White House officials say they first learned of the IRS report in April. But the inspector general did tell the Treasury Department's general counsel in June of last year, prompting Republicans to ask why he didn't share the news with the White House or the public. It wasn't kicked up the chain of command, administration officials say, because that would have been inappropriate. "Here's the cardinal rule: You do not interfere in an independent investigation," White House senior adviser Dan Pfieffer said on CNN this weekend.
So should they have intervened earlier, or at least told the president? "Actually, that would have been just about the worst thing they could have done," New Yorker legal columnist Jeff Toobin wrote. Glenn Fine, who served as the inspector general of the Department of Justice from 2000 to 2011, told Toobin: “The thing you most want to avoid is that the White House, or anyone else, tells the I.G. what to do or contacts individuals who are being questioned in the audit and tries to influence their responses as well."
So by not telling the president, officials ensured that there would be no perception of presidential meddling in the independent investigation. Instead of covering it up, the White House was making sure everything proceeded aboveboard, even if it meant delaying recourse to the improper targeting of Tea Party groups.
Another former Justice Department inspector general wrote an Op-Ed in the Hill stating that Treasury and the IRS "followed standard practice by not sharing [the] findings," and that "it would be unprecedented in my experience for anyone outside the agency to become involved in the customary back and forth between the IG and the agency."
Watchdog groups agree, saying it would have been inappropriate for Treasury's lawyers to tell the White House, and even more so for the White House to do something about it.
And you don't have to take their word for it. As it turns out, Republicans in Congress, including House Oversight Committee Chairman Darrell Issa, knew about the inspector general's report last year, but said nothing publicly at the time. Why not? "You don't accuse the IRS until you've had a nonpartisan, deep look. That's what the IG has done. That's why the IGs in fact exist within government," Issa told Bloomberg News last week.
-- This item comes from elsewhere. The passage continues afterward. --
With diffusion Monte Carlo on cohesion (with LDA's fixed nodes), we obtain for rock-salt BaS [Fm-3m] a DMC cohesive energy of 4.82 eV atom⁻¹. Experimentally, it has a cohesive energy of 214.6 kcal/mol (rock salt). With GGA-PBEsol, we obtain for MgNi₃Pd₄ [P4/mmm] a shear modulus G of 56 GPa and an elastic modulus (E) of 152 GPa. Calculations on CrC₃O₆ [C2/c] with r²SCAN+U+rVV10 yield a ρ of 2.32 g/cm^3 and an E_hull (compound itself excluded from the hull) of 94 meV atom⁻¹. Calculations on Cr₂Sn₂S₅ [P1̄] with r²SCAN+rVV10 yield a cell volume per atom of 21.3 A^3/atom. With r²SCAN, we obtain for Sr3PtTe4 [C2/m] a cell volume per atom of 34.6 A^3/atom. Calculations on FeMoO4 [Cc] with r²SCAN+U yield a net spin moment of 0.00 Bohr magnetons per atom. Calculations on ZrTi₂Si [I4₁/amd] with r²SCAN yield a maximum magnetic moment on an individual atom of 0.62 μ_B, a magnetisation μ_0M of 0.00 T, a magnitude of the spin polarisation P at the Fermi energy of 0.00 % and an E(lowest non-FM order) − E(FM) of -17 meV per magnetic atom. Calculations on BiMnO₂F [Cc] with r²SCAN+rVV10 yield a shear modulus G of 26 GPa and an elastic modulus (E) of 69 GPa. With r²SCAN, we obtain for the (100) face of Pd₈Sb [I4/mmm] a surface energy per unit area of 1.53 J/m². Calculations on rock-salt ScSb [Fm-3m] with r²SCAN+rVV10 yield a cell volume per atom of 25.1 A^3/atom. In experiments on ScSb (Fm-3m), the volume is 25.14 Å³/atom (diffraction). Calculations on ZnGaAsPo [P3m1] with r²SCAN yield a cell volume per atom of 26.9 A^3/atom. With r²SCAN+rVV10, we obtain for HgBe₃O₄ [Cm] a ρ of 6.35 g/cm^3, an E_hull (compound itself excluded from the hull) of 52 meV atom⁻¹ and an E_coh of 5.30 eV atom⁻¹. Calculations on In₂BiSb [P2/m] with r²SCAN+rVV10 yield a ρ of 6.35 g/cm^3, an E_coh of 2.68 eV atom⁻¹ and an electronic DOS g(E_F) of 0.042 per eV per atom. Calculations on the (101̄0) face of CsMgBe₃F₉ [P6̄c2] with r²SCAN yield a surface energy per unit area of 0.61 J/m². With r²SCAN, we obtain for NbO₂ (niobium(IV) oxide) [P2₁] (no spin) a ΔE_f of -2.74 eV atom⁻¹. In experiments on NbO2 (I41/a), the formation enthalpy is -190 kcal/mol (298 K). With r²SCAN, we obtain for Ta3Ni2Ga [Cmcm] a ΔE_f of -0.28 eV atom⁻¹. With r²SCAN, we obtain for VCoB₄ [R3m] a net spin moment of 0.00 Bohr magnetons per atom. Calculations on Na₂W₄O₁₃ (sodium tetratungstate) [P1̄] with r²SCAN yield a cell volume per atom of 13.5 A^3/atom. With r²SCAN, we obtain for Mo₉Si [P4/n] a ΔE_f of -0.06 eV atom⁻¹. With PBEsol+DMFT at 600 K, we obtain for RhVO4 [Cmmm] (double counting: following, bands: pbesol, kelvin: 600) a DMFT magnetic-ion character of the band-edge states (lesser of the two edge values, 0 if there is no gap or a broad band defines it) of 0.00 % and a DMFT quasiparticle weight Z of 0.00. Calculations on SrAu2S2 [I41/amd] (light: 405, lifetime: 1, gap: HSE06, bands: semilocal) with a photovoltaic cell's simulation (drift-diffusion, with HSE06's gap and AMSET on r²SCAN's bands) yield a laser power converter efficiency at a wavelength of 405 nm of 53.3 %, a PV cell open circuit voltage under laser light (λ = 405 nm) of 1.87 V, a J_sc/P_in (405 nm laser) of 324 mA/W and a J–V curve fill factor at a laser wavelength of 405 nm of 88 %. With r²SCAN, we obtain for Ba2SnMo2N4 [Cmcm] (remark: the magnetic order is undecided) a maximum magnetic moment on an individual atom of 0.21 μ_B, a magnetisation μ_0M of 0.07 T, a magnitude of the spin polarisation P at the Fermi energy of 8 % and an E(lowest non-FM order) − E(FM) of 1 meV per magnetic atom. Calculations on MnNbO₄ [Cc] with r²SCAN+U (remark: the magnetic order is undecided) yield a net spin moment of 0.67 Bohr magnetons per atom. With r²SCAN+rVV10, we obtain for Ge₃As₆S [P2/m] a net spin moment of 0.00 Bohr magnetons per atom.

So some Republicans, like Eric Cantor, are attacking the White House for letting the I.G. investigation run its course while others, like Darrell Issa, are defending their own decisions to let the investigation run its course. One has to wonder if Cantor is really arguing from good faith, or if this just another desperate attempt to find some way to implicate the White House in a mid-level bureaucratic disciplinary action.
And what would happen if the White House did actually take action before the I.G.'s report was complete? It's pretty safe to say the very same people attacking him now would be up in arms about improper political meddling in a independent investigation.